HAMP: Mortgage Modifications Dwindle Further As Administration Tut-Tuts Banks [UPDATE]

Mortgage Modifications In Obama Program Dwindle Further As Administration Tut-Tuts Banks

WASHINGTON -- The Obama administration announced more disappointing numbers for its signature anti-foreclosure initiative and said Thursday that it would continue to withhold payments from two banks running the program.

Just 14,000 homeowners received trial modifications under the Home Affordable Modification Program in July, the fewest of any month since shortly after the program's launch early in 2009. The previous low came in June. (The Treasury Department, which oversees HAMP, said 22,079 modifications in total have been reported since the June numbers came out, but some of those modifications happened in previous months.)

The administration also released its second quarterly review of homeowner treatment by banks and companies and that service mortgages, finding that Bank of America and JPMorgan Chase have continued to do such a bad job that incentive payments for completed modifications would be withheld.

"While tens of thousands of additional homeowners benefit from the administration's programs each month, we need to keep the pressure on servicers to effectively assist those homeowners who are still struggling and eligible for assistance," said Treasury official Tim Massad in a statement. "These assessments provide an unprecedented level of information about servicer performance and are designed to help more eligible homeowners walk away from this process with better results."

HuffPost readers: Trying to get a mortgage modification or a refinance under the Home Affordable Refinance Program? Tell us about it -- email arthur@huffingtonpost.com. Please include your phone number if you're willing to do an interview.

HAMP lowers eligible borrowers' monthly payments to 31 percent of their income by reducing interest rates, extending the terms of the loan, and temporarily forbearing principal payments. Qualified borrowers who make three monthly payments are supposed to be put into permanent modifications, and servicers get $1,000 incentive payments. Homeowners don't need to be behind on payments to qualify, though they must at least be at risk.

As of July, 675,447 homeowners were in permanent modifications, while nearly 900,000 trial and permanent mods had been canceled. President Obama said when HAMP launched that it would modify mortgages for 3 to 4 million homeowners, but that goal now seems unreachable. Instead, the Treasury Department has focused on improvement throughout the entire mortgage servicing industry, noting Thursday that "[m]ore than 5 million mortgage aid arrangements were started between April 2009 and the end of July 2011."

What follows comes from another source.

# Surrogate-model predictions for known or invented materials (not calculations)

We ran ML-r2SCAN+rVV10 on Na2NpScSe4 (space group P2/m) and found that its average electron effective mass is 0.59 mₑ. We ran ML-r2SCAN+rVV10 on C<sub>14</sub>H<sub>12</sub>N<sub>4</sub>O<sub>5</sub> (space group P-1, No. 2) and found that its average electron effective mass is 7.9 mₑ. We ran ML-r2SCAN on Sn<sub>2</sub>BaF<sub>10</sub> (space group C2/c, No. 15) and found that its average electron effective mass is 0.72 mₑ. We ran ML-r2SCAN on Cs<sub>2</sub>TeBrClF<sub>4</sub> (space group P-1, No. 2) and found that its average electron effective mass is 2.76 mₑ. We ran ML-r2SCAN+U+rVV10 on InNaBr<sub>4</sub> (space group P2/m, No. 10) and found that its average electron effective mass is 0.51 mₑ. When AcTlO<sub>3</sub> (space group P2<sub>1</sub>/m, No. 11) is calculated with ML-r2SCAN, the average electron effective mass is 0.47 mₑ. When Ca<sub>2</sub>Ge<sub>3</sub>O<sub>8</sub> (space group P6<sub>3</sub>mc, No. 186) is calculated with ML-r2SCAN+U, the average electron effective mass is 0.38 mₑ. We ran ML-r2SCAN on Y2ZrCN2 (space group Cm) and found that its average electron effective mass is 0.251 mₑ.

Alan White, a HAMP expert and law professor at Valparaiso University in Indiana, pointed out that mortgage servicers prefer to do non-HAMP modifications by a rate of five to three, even though borrowers in HAMP modifications are about half as likely to fall behind on payments.

"This is a crazy situation, where ideology and servicer culture seems to prevail over economic logic," White said. "As with the economic stimulus, it is true that things would be worse without HAMP. Nevertheless, to get a grip on the home price slide and the housing depression, we need to simplify this program and enforce the program contracts."

In June, the administration announced that it would withhold incentive payments from Bank of America, Chase and Wells Fargo. On Thursday, Treasury announced that Wells had been let out of the dog house -- but Bank of America and Chase had not.

Chase and BofA both received particularly low marks for miscalculating borrowers' income. Treasury is withholding $18 million from Bank of America and $28 million from Chase. Together the two banks posted $9.1 billion in net income in the second quarter of 2011.

"We continue to make significant improvements to our processes and controls," said a Chase spokesman. "We expect future scorecards will reflect that."

"We are working to improve the ratings that would allow reinstatement of incentives, but we are not driven by that goal," said a Bank of America spokesman. "We lead the industry with completed HAMP modifications and Bank of America is driving one in four modifications completed in the program so far this year. More than 910,000 Bank of America customers have received mortgage modifications through all of our programs to date, and our team will continue working very hard to prevent foreclosure for our customers who are experiencing hardships as a result of unemployment, underemployment and other continued economic conditions in our country."

Once their mortgage servicing practices improve, Treasury will let the banks have their money back.

This story has been updated to include comment from Bank of America.